Paris Est Mort. Vive Paris!


In "Trouble at the Tower," a short piece that's part of Paris to the Moon, Adam Gopnik posits that Americans, who mostly "draw their identities from the things they buy," "long for a closed society in which everything can be bought, where laborers are either hidden away or dressed up as nonhumans so as not to be disconcerting. This place is called Disney World." Whereas the French, who "draw theirs from the jobs they do," want "a world in which everyone has a métier but no customers to trouble him." "This place," he says, "is called Paris in July."

It's part of the natural order: just as birds fly south for the winter, Parisians in late summer head to their maisons de campagne or sur la mer ("or, in any case, away," says Gopnik). For those who remain, the city can seem like a ghost town, with noticeably fewer people on the street and in the Metro, and many more parking spaces around the Champ de Mars. This being France, the surest signs that things are not normal involve food. Boulangeries close for a month or more (although the closings are coordinated and regulated, so in many cases next to a sign in the window reading fermée you'll find directions to another in the neighborhood that's still ouverte).

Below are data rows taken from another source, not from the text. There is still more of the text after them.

DFT results

| Compound | Symmetry | System | Functional | Remark | Density of states within about 0.4 eV of the Fermi level [states/eV per atom] |
|---|---|---|---|---|---|
| CuBa2HgO4 | No. 123 | - | WC | - | 0.100 |
| Al2Ni | No. 164 | neutral H at an interstitial site, 27-atom cell | DFT-LDA | - | 0.410 |
| NbTa5N6 | No. 25 | O substituting for N (site 3 of 4), 1 in 12 | r2SCAN meta-GGA | - | 0.128 |
| In3YN4 | No. 47 | Pb substituting for In (site 1 of 2), 16.7% Pb | RPBE | doubtful: the average over energy may be far from the value at the Fermi level itself, and can even change the other way | 0.176 |
| PtIrSi2 | No. 11 | neutral Pt on the Ir site, 32-atom cell | LAK | - | 0.141 |
| PbSrGe2O6 | No. 123 | neutral Ge-site vacancy, 30-atom cell | vdW-DF-cx | doubtful: the average over energy may be far from the value at the Fermi level itself, and can even change the other way | 0.077 |
| PdCoTe4 | No. 10 | under -1.6% of biaxial strain in the (001) plane ({10-10} on the underlying hexagonal axes) | DFT (PBE) | - | 0.424 |
| rock-salt NbC | Fm-3m | Mo substituting for Nb, 1 in 16 | DFT (PBEsol) | - | 0.369 |
| Ga2Al3 | C2/m | - | PBE+D3 | doubtful | 0.371 |
| ordered InP0.5As0.5 | No. 166 | Si substituting for As, 25% Si | DFT-LDA | - | 0.462 |
| Ta2NbTi2C5 | No. 160 | P substituting for C (site 3 of 5), 20% P | DFT-LDA | - | 0.433 |
| PtIrMo6 | No. 200 | Pb substituting for Pt, 1 in 4 | r2SCAN meta-GGA | doubtful: the average over energy may be far from the value at the Fermi level itself, and can even change the other way | 0.987 |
Task: estimate the r2SCAN meta-GGA result for the (101) surface of SrCdGe (space group Pnma) (ending in SrGe over Sr).
Answer: mean tensile surface stress (τ_11 + τ_22)/2 0.8 N/m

Sc₂GeTe₄ (space group C2/m, No. 12), Sb at the Te position / a hydrogen-like model (on r²SCAN+rVV10's band mass) (remark: a hydrogen-like estimate) / acceptor ionization energy 0.00 eV / deepest defect transition level, from the nearer of the VBM and CBM 0.00 eV
wurtzite InSb, Sr at the In position / a hydrogen-like model (on r²SCAN+rVV10's band mass) (remark: a hydrogen-like estimate) / acceptor ionization energy 0.03 eV / deepest defect transition level, from the nearer of the VBM and CBM 0.03 eV
CdGa₄Sb₄S (space group R3m, No. 160), N interstitial / r²SCAN+rVV10, against HSE06's band edges / acceptor ionization energy 0.30 eV / deepest defect transition level, from the nearer of the VBM and CBM 0.30 eV
TeSe (space group P1, No. 1), O interstitial / r²SCAN+rVV10, against HSE06's band edges / acceptor ionization energy 0.95 eV / deepest defect transition level, from the nearer of the VBM and CBM 0.06 eV
Zn₃BeS₄ (space group R3m, No. 160), O at the S position / r²SCAN, against HSE06's band edges / acceptor ionization energy 3.59 eV / deepest defect transition level, from the nearer of the VBM and CBM 0.24 eV
ordered In₀.₅Al₀.₅P (space group P4̄m2, No. 115), Zn at the In position / r²SCAN, against HSE06's band edges / acceptor ionization energy 0.10 eV / deepest defect transition level, from the nearer of the VBM and CBM 0.10 eV
zinc-blende MgS, Ag at the Mg position / r²SCAN, against HSE06's band edges / acceptor ionization energy 1.98 eV / peak emission energy E_em of the defect 2.15 eV / classical capture barrier height in the configuration coordinate diagram 2.92 eV
MgZnSe2 (space group P-4m2), Na on Mg's site / r²SCAN+rVV10, against HSE06's band edges / acceptor ionization energy 0.74 eV / deepest defect transition level, from the nearer of the VBM and CBM 0.74 eV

At cafés and restaurants the outdoor tables may be full, but the hum is not the same, and inside they're deserted. The offerings in the cantine at work are perfunctory, at best.

The trouble of which Gopnik wrote was an altercation between an elevator operator at the Eiffel Tower and an English tourist: the latter had a ticket for the second platform but wanted to get off the on first; the former refused to let her. While Ashley and I of course empathize with the tourist -- seemingly gratuitous assertions of French authority like this drive us mad (but then again we are consumerist, efficiency-loving Americans) -- this is not at all how it's been for us in Paris this past month. Perhaps because my urgent work e-mails are fewer and further between, and Ashley's busy schedule of tutoring and volunteering has not yet started back up, we are more relaxed and ready to appreciate la via quotidienne. Perhaps because the shopkeepers and waiters are not swarmed with customers, it's easier for them to smile and be helpful.

Whatever the reasons, we have found Paris this August to be an easy place to enjoy. We take strolls after dinner, as the sun is setting (it still doesn't get completely dark till well after nine). We window-shop. We discuss the trips we'll be taking and the friends and family we'll be entertaining this fall. Sometimes we stop off for a drink at a café. Many nights we hear more people speaking English, Spanish or Italian than French. One morning, while sitting at the bus stop, I saw no less than three advertisements in English. One was for a company that gives tours of Paris, and another was for a new movie. The third struck me as a little redundant: "Disneyland Paris."